● **Work request**
Retype, exactly as they appear below, the lines between the line holding "Relaxed structures: SnSi" and the line holding "Relaxed structures: ScTaO4", both ends included.

● **Exercise input**
------------------------
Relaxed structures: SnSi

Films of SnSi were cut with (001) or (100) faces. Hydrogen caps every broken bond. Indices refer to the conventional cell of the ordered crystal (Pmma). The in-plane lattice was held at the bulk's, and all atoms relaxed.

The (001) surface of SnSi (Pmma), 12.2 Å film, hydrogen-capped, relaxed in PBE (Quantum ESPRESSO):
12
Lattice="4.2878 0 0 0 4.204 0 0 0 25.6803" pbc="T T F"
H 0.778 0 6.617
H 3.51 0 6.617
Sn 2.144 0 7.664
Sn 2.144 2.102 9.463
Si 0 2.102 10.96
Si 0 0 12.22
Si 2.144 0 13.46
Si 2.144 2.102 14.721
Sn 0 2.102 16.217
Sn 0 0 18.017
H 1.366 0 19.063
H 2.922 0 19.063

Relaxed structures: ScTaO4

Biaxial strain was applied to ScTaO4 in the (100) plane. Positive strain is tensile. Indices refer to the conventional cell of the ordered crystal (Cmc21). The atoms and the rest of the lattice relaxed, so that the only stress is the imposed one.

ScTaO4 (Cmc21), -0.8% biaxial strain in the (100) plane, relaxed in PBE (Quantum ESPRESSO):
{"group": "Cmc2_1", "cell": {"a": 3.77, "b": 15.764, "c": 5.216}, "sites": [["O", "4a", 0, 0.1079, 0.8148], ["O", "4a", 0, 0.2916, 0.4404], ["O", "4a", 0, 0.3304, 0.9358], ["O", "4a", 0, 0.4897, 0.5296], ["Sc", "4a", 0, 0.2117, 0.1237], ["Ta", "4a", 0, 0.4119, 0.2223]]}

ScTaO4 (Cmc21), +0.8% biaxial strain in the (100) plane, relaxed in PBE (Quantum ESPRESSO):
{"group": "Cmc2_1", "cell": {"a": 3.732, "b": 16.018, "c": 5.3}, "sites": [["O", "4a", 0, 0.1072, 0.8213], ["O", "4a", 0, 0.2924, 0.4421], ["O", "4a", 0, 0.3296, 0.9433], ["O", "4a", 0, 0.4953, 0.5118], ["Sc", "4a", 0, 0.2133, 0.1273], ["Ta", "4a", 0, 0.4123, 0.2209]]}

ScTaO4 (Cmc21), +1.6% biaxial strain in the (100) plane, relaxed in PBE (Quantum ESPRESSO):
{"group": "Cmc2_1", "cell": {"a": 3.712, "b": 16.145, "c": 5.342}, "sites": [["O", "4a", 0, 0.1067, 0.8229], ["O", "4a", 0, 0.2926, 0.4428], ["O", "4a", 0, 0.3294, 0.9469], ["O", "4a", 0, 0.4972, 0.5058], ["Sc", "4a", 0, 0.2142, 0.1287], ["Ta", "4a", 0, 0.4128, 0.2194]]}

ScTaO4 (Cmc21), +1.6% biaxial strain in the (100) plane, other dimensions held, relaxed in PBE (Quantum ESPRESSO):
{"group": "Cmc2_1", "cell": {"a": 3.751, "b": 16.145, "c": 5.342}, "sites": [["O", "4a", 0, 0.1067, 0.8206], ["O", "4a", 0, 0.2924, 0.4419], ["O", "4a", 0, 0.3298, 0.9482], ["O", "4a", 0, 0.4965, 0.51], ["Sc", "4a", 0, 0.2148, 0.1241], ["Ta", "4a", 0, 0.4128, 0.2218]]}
------------------------
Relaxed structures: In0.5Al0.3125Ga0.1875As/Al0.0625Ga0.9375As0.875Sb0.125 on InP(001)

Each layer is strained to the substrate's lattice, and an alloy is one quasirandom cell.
------------------------
● **Result for this task**
Relaxed structures: SnSi

Films of SnSi were cut with (001) or (100) faces. Hydrogen caps every broken bond. Indices refer to the conventional cell of the ordered crystal (Pmma). The in-plane lattice was held at the bulk's, and all atoms relaxed.

The (001) surface of SnSi (Pmma), 12.2 Å film, hydrogen-capped, relaxed in PBE (Quantum ESPRESSO):
12
Lattice="4.2878 0 0 0 4.204 0 0 0 25.6803" pbc="T T F"
H 0.778 0 6.617
H 3.51 0 6.617
Sn 2.144 0 7.664
Sn 2.144 2.102 9.463
Si 0 2.102 10.96
Si 0 0 12.22
Si 2.144 0 13.46
Si 2.144 2.102 14.721
Sn 0 2.102 16.217
Sn 0 0 18.017
H 1.366 0 19.063
H 2.922 0 19.063

Relaxed structures: ScTaO4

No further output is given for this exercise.